## Work item
Tally the lines of the entries below that hold the word "shear", and please give only the total.

--- Exercise input Enclosed Below ---

Simulation summary

r2SCAN run on RbBaSbCl6 (space group P312, trigonal) finished: reciprocal of the direction-averaged inverse hole effective mass = 2.654 mₑ
rev-vdW-DF2 run on TeAsBr (space group P3m1, trigonal) finished: reciprocal of the direction-averaged inverse hole effective mass = 0.586 mₑ, arithmetic mean of the Voigt and Reuss shear moduli = 17.67 GPa, Hill Young's modulus E_H = 44.05 GPa, C11 = 72.56 GPa, C12 = 18.28 GPa
SG4 run on LiCuS (space group F-43m) finished: reciprocal of the direction-averaged inverse hole effective mass = 0.440 mₑ, arithmetic mean of the Voigt and Reuss shear moduli = 44.95 GPa, Hill Young's modulus E_H = 113.0 GPa, C11 = 126.7 GPa, C12 = 52.91 GPa
LDA run on MgCdSnS3 (space group P3m1, trigonal) finished: reciprocal of the direction-averaged inverse hole effective mass = 0.510 mₑ
r2SCAN run on Cd3Zn2SeS3Te (space group Cm, monoclinic) finished: reciprocal of the direction-averaged inverse hole effective mass = 0.548 mₑ, highest Gamma-point phonon wavenumber of the calculated cell = 313.1 cm⁻¹, E_mix (ref. Cd3Zn2Se4Te and Cd3Zn2S4Te, both Imm2) = 0.478 meV/atom
HSE06 run on NaC2N2Br (space group C2/m, monoclinic) (remark: doubtful) finished: reciprocal of the direction-averaged inverse hole effective mass = 1.686 mₑ
TASK run on MgThN2 (space group Pmmn, orthorhombic) finished: reciprocal of the direction-averaged inverse hole effective mass = 1.206 mₑ
r2SCAN run on Mg4HgSTe4 (space group R3m, rhombohedral) finished: reciprocal of the direction-averaged inverse hole effective mass = 0.286 mₑ
PBEsol run on LiAgTe (space group Cmme, orthorhombic) finished: reciprocal of the direction-averaged inverse hole effective mass = 0.490 mₑ
SCAN+rVV10 run on BaCa4O5 (space group C2/m, monoclinic) finished: reciprocal of the direction-averaged inverse hole effective mass = 1.062 mₑ
r2SCAN+D3(BJ) run on Sn3S3Se2Te (space group R3) (remark: doubtful) finished: reciprocal of the direction-averaged inverse hole effective mass = 0.683 mₑ
r2SCAN run on Sr2IrH5 (space group I4mm, tetragonal) finished: reciprocal of the direction-averaged inverse hole effective mass = 1.122 mₑ
r2SCAN run on Cs2RbK3TeS2Se3 (space group P1) finished: reciprocal of the direction-averaged inverse hole effective mass = 2.874 mₑ, highest Gamma-point phonon wavenumber of the calculated cell = 366.3 cm⁻¹, E_mix (ref. Rb3K3TeS2Se3 and Cs3K3TeS2Se3, both R3) = 1.852 meV/atom
LDA run on GaAl2P2N (space group Imm2, orthorhombic) finished: reciprocal of the direction-averaged inverse hole effective mass = 0.320 mₑ, arithmetic mean of the Voigt and Reuss shear moduli = 57.08 GPa, Hill Young's modulus E_H = 146.9 GPa, Hill-averaged Poisson ratio = 0.287, empirically estimated Vickers hardness = 8.618 GPa
PBEsol run on RbNa2SbO4 (space group I-42m) (remark: doubtful) finished: reciprocal of the direction-averaged inverse hole effective mass = 3.248 mₑ
PBEsol run on CdZn3S2Te2 (space group Pm) finished: reciprocal of the direction-averaged inverse hole effective mass = 0.199 mₑ, arithmetic mean of the Voigt and Reuss shear moduli = 23.70 GPa, Hill Young's modulus E_H = 62.50 GPa, Hill-averaged Poisson ratio = 0.318, polycrystalline longitudinal sound velocity = 4.112 km/s
r2SCAN+D3(BJ) run on Ba2AlO3Br (space group P4/nmm, tetragonal) finished: reciprocal of the direction-averaged inverse hole effective mass = 1.564 mₑ
LDA run on GaAl2As3 (space group P31m) finished: reciprocal of the direction-averaged inverse hole effective mass = 0.206 mₑ
PBEsol run on ZnInF5 (space group C2/c, monoclinic) finished: reciprocal of the direction-averaged inverse hole effective mass = 1.937 mₑ, arithmetic mean of the Voigt and Reuss shear moduli = 32.35 GPa, Hill Young's modulus E_H = 87.13 GPa, Hill-averaged Poisson ratio = 0.347, polycrystalline longitudinal sound velocity = 5.351 km/s, polycrystalline transverse sound velocity = 2.592 km/s
TASK run on Mo3S3SeTe2 (space group Cm, monoclinic) finished: reciprocal of the direction-averaged inverse hole effective mass = 0.933 mₑ
r2SCAN-L run on NaPSe2 (space group R3m, rhombohedral) finished: reciprocal of the direction-averaged inverse hole effective mass = 0.655 mₑ
r2SCAN run on ZnIn2HfO6 (space group R3, rhombohedral) finished: reciprocal of the direction-averaged inverse hole effective mass = 1.536 mₑ
r2SCAN run on Cd3Zn5S5Se3 (space group P3m1, trigonal) finished: reciprocal of the direction-averaged inverse hole effective mass = 0.434 mₑ
r2SCAN run on MgAg2HfTe4 (space group I-42m, tetragonal) finished: reciprocal of the direction-averaged inverse hole effective mass = 0.973 mₑ, highest Gamma-point phonon wavenumber of the calculated cell = 224.0 cm⁻¹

{"formula": "InAlB2Sb4", "sg": "Pmm2", "xc": "r2SCAN", "ρ_calc [g/cm³]": 5.464, "mean nearest-neighbor separation [Å]": 2.454, "lattice constant a [Å]": 4.044, "b-axis length [Å]": 8.105, "unit-cell parameter c [Å]": 6.031, "average distance from the Sb site to the atoms in its nearest-neighbour shell [Å]": 2.431}
{"formula": "rhombohedral H6 I1 Na1", "sg": "R-3m", "xc": "PBEsol", "ρ_calc [g/cm³]": 1.739, "mean nearest-neighbor separation [Å]": 1.952, "average distance from the H site to the atoms in its nearest-neighbour shell [Å]": 1.902}
{"formula": "Sc4NbV3Si4", "sg": "I-42m", "xc": "r2SCAN", "ρ_calc [g/cm³]": 4.356, "mean nearest-neighbor separation [Å]": 2.632, "lattice constant a [Å]": 5.321, "unit-cell parameter c [Å]": 14.49, "average distance d_avg from Nb to the 8 nearest atoms [Å]": 2.646, "average distance d_avg from V to the 8 nearest atoms [Å]": 2.621}
{"formula": "MnCuPt8", "sg": "P4/m", "xc": "r2SCAN", "remark": "not the ground state", "ρ_calc [g/cm³]": 18.73, "mean nearest-neighbor separation [Å]": 2.722, "lattice constant a [Å]": 6.173, "unit-cell parameter c [Å]": 3.907, "average distance d_avg from Cu to the 12 nearest atoms [Å]": 2.755, "average distance d_avg from Mn to the 12 nearest atoms [Å]": 2.756}
{"formula": "trigonal Ba1 Cu2 Ge2 Lu1", "sg": "P-3m1", "xc": "r2SCAN", "ρ_calc [g/cm³]": 7.521, "mean nearest-neighbor separation [Å]": 2.722, "lattice constant a [Å]": 4.322, "unit-cell parameter c [Å]": 7.979, "⟨d⟩ from the Lu site to its 12 NNs [Å]": 2.904}
{"formula": "cubic In1 O6 Sr2 Ta1", "sg": "Fm-3m", "xc": "HSE06", "ρ_calc [g/cm³]": 6.916, "mean nearest-neighbor separation [Å]": 2.166, "lattice constant a [Å]": 8.166, "⟨d⟩ from the In site to its 6 NNs [Å]": 2.116, "experiment": "a = 8.212 Å (diffraction)"}
{"formula": "monoclinic Ag4 Cs1 K1 Rb2 Se4", "sg": "C2/m", "xc": "HSE06", "ρ_calc [g/cm³]": 4.932, "mean nearest-neighbor separation [Å]": 2.961, "lattice constant a [Å]": 21.70, "b-axis length [Å]": 4.570, "unit-cell parameter c [Å]": 7.939, "β (conventional cell) [°]": 111.2}
{"formula": "hexagonal Ga3 Pt2 Sr1", "sg": "P6/mmm", "xc": "PBEsol", "ρ_calc [g/cm³]": 10.31, "mean nearest-neighbor separation [Å]": 2.714, "lattice constant a [Å]": 5.565, "unit-cell parameter c [Å]": 4.124, "⟨d⟩ from the Ga site to its 8 NNs [Å]": 2.698}
{"formula": "tetragonal Ca2 Cu1 O4 Zn1", "sg": "P4/mmm", "xc": "r2SCAN", "ρ_calc [g/cm³]": 3.878, "mean nearest-neighbor separation [Å]": 1.958, "lattice constant a [Å]": 3.693, "unit-cell parameter c [Å]": 8.570, "⟨d⟩ from the Ca site to its 8 NNs [Å]": 2.604}
{"formula": "tetragonal Ba2 Lu2 O5", "sg": "P4/mmm", "xc": "r2SCAN", "ρ_calc [g/cm³]": 7.571, "mean nearest-neighbor separation [Å]": 2.302, "lattice constant a [Å]": 4.307, "unit-cell parameter c [Å]": 8.331, "⟨d⟩ from the Lu site to its 5 NNs [Å]": 2.154}
{"formula": "cubic F6 Pd1 Tl2", "sg": "Fm-3m", "case": "ε_[110] = -0.75%, uniaxial", "xc": "r2SCAN", "ρ_calc [g/cm³]": 6.711, "mean nearest-neighbor separation [Å]": 2.161, "smallest first-neighbour distance of fluorine [Å]": 1.918, "longest F bond length in the first coordination shell [Å]": 1.919, "average strain perpendicular to the loading direction [%]": 0.272}
{"formula": "CdRu2Al3", "sg": "P4/mmm", "xc": "r2SCAN", "ρ_calc [g/cm³]": 7.337, "mean nearest-neighbor separation [Å]": 2.600, "lattice constant a [Å]": 3.057, "unit-cell parameter c [Å]": 9.577, "⟨d⟩ from the Cd site to its 14 NNs [Å]": 3.034}
{"formula": "Ga2PN", "sg": "Cm", "xc": "r2SCAN", "ρ_calc [g/cm³]": 4.942, "mean nearest-neighbor separation [Å]": 2.077, "lattice constant a [Å]": 12.96, "b-axis length [Å]": 3.530, "unit-cell parameter c [Å]": 6.091, "β (conventional cell) [°]": 117.2}
{"formula": "tetragonal Cu2 Hf1 Ir1", "sg": "P4/mmm", "xc": "r2SCAN", "ρ_calc [g/cm³]": 14.25, "mean nearest-neighbor separation [Å]": 2.691, "lattice constant a [Å]": 3.806, "unit-cell parameter c [Å]": 4.003, "⟨d⟩ from the Cu site to its 12 NNs [Å]": 2.738}
{"formula": "TiMo2", "sg": "Cmmm", "xc": "r2SCAN", "ρ_calc [g/cm³]": 8.485, "mean nearest-neighbor separation [Å]": 2.705, "lattice constant a [Å]": 4.468, "b-axis length [Å]": 13.41, "unit-cell parameter c [Å]": 3.133, "average distance from the Mo site to the atoms in its nearest-neighbour shell [Å]": 2.786}
{"formula": "orthorhombic B5 N3 Sb2", "sg": "Imm2", "xc": "r2SCAN", "ρ_calc [g/cm³]": 5.068, "mean nearest-neighbor separation [Å]": 1.720, "lattice constant a [Å]": 2.766, "b-axis length [Å]": 21.36, "unit-cell parameter c [Å]": 3.766, "⟨d⟩ from the Sb site to its 4 NNs [Å]": 2.484}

First-principles data

At the r2SCAN meta-GGA level, substitutional Ge on the Ga site at the TiN(111)/GaN(10-10) interface (areal density 3.03 × 10¹⁴ cm⁻²) (remark: a nearly equal site gives another shift; the reference site may not be converged; a lone dopant may differ; an idealized interface; this method failed its lab check on Si and Ge) shows a segregation energy (from the interior of GaN) of -1.82 eV. According to r2SCAN meta-GGA, F as an interstitial at the interface of PtSi(110) on Si(111) (1.3×10¹⁴ per cm²) (remark: another sort of site lies lower; a nearly equal site gives another shift; an idealized interface; this method failed its lab check) has a segregation energy (from the interior of Si) of -1.72 eV, a segregation energy (from the interior of PtSi) of -2.68 eV, a partition energy (inside PtSi less inside Si) of 0.96 eV and a shift of the electron barrier (doped less clean) of 0.02 eV. At the r2SCAN meta-GGA level, P in place of Si at the interface of SiO2 on Si(111), graded model (1.95×10¹⁴ per cm²) (remark: a nearly equal site gives another shift; an idealized interface; this method failed its lab check) shows a segregation energy (from the interior of Si) of -0.08 eV. According to r2SCAN meta-GGA, Mg in place of Ge or Si at the interface of Si0.75Ge0.25 on Si(110) (1.19×10¹⁴ per cm²) (remark: another sort of site lies lower; the alloy is an ordered stand-in) has a segregation energy (from the interior of Si) of -0.20 eV, a segregation energy (from the interior of Si0.75Ge0.25) of 0.04 eV and a partition energy (inside Si0.75Ge0.25 less inside Si) of -0.24 eV. At the r2SCAN meta-GGA level, substitutional Hf at the SiO2/Si(001) interface, Si site, abrupt interface model (areal density 1.69 × 10¹⁴ cm⁻²) (remark: an idealized interface; this method failed its lab check) shows a segregation energy (from the interior of Si) of -3.91 eV and a potential step from the dopant (rise of SiO2's bands against Si's) of -0.37 eV. According to HSE06 hybrid DFT, Ge_Ga at the Pt(110)/β-Ga2O3(100) interface (areal density 1.89 × 10¹⁴ cm⁻²) (remark: a lone dopant may differ; an idealized interface; the same calculation in r2SCAN failed its lab check on Si and Ge) has a segregation energy (from the interior of β-Ga2O3) of -1.25 eV and a shift of the electron barrier (doped less clean) of -0.29 eV. At the r2SCAN meta-GGA level, fluorine at an interfacial interstitial position in the Er3Si5(0001)/Si(111) contact (areal density 0.65 × 10¹⁴ cm⁻²) (remark: an idealized interface; this method failed its lab check) shows a segregation energy (from the interior of Si) of -3.61 eV, a segregation energy (from the interior of Er3Si5) of -1.03 eV and a shift of the electron barrier (doped less clean) of 0.00 eV. According to r2SCAN meta-GGA, Si(111)/PtSi(110) heterointerface with B atoms occupying Si sites (areal density 1.3 × 10¹⁴ cm⁻²) (remark: an idealized interface; this method failed its lab check) has a segregation energy (from the interior of Si) of -0.81 eV, a segregation energy (from the interior of PtSi) of -1.11 eV, a partition energy (inside PtSi less inside Si) of 0.30 eV and a shift of the electron barrier (doped less clean) of 0.33 eV. At the HSE06 hybrid DFT level, F as an interstitial at the interface of C49-TiSi2(010) on Si0.5Ge0.5(001) (1.62×10¹⁴ per cm²) (remark: another sort of site lies lower; an idealized interface; the same calculation in r2SCAN failed its lab check) shows a segregation energy (from the interior of Si0.5Ge0.5) of -1.82 eV, a segregation energy (from the interior of C49-TiSi2) of -3.62 eV, a partition energy (inside C49-TiSi2 less inside Si0.5Ge0.5) of 1.79 eV and a shift of the electron barrier (doped less clean) of -0.02 eV. At the HSE06 hybrid DFT level, bismuth replacing silicon at the interface between PtSi(001) and Si(001) (areal density 0.84 × 10¹⁴ cm⁻²) (remark: the reference site may not be converged; an idealized interface; the same calculation in r2SCAN failed its lab check) shows a segregation energy (from the interior of Si) of -1.38 eV, a segregation energy (from the interior of PtSi) of -2.23 eV and a partition energy (inside PtSi less inside Si) of 0.85 eV. According to r2SCAN meta-GGA, the Ge/Si(110) heterojunction with C on an interfacial Ge or Si site (areal density 0.8 × 10¹⁴ cm⁻²) has a segregation energy (from the interior of Si) of -0.08 eV, a segregation energy (from the interior of Ge) of -0.31 eV and a shift of the band offsets (Ge less Si) of 0.00 eV. At the r2SCAN meta-GGA level, interfacial B occupying Al or Ga lattice sites in the Al0.25Ga0.75As/GaAs(001) heterostructure (areal density 0.78 × 10¹⁴ cm⁻²) shows a segregation energy (from the interior of GaAs) of -0.01 eV, a segregation energy (from the interior of Al0.25Ga0.75As) of 0.00 eV and a shift of the band offsets (Al0.25Ga0.75As less GaAs) of 0.00 eV.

--- End of Enclosed Exercise input ---

## Result of this exercise
5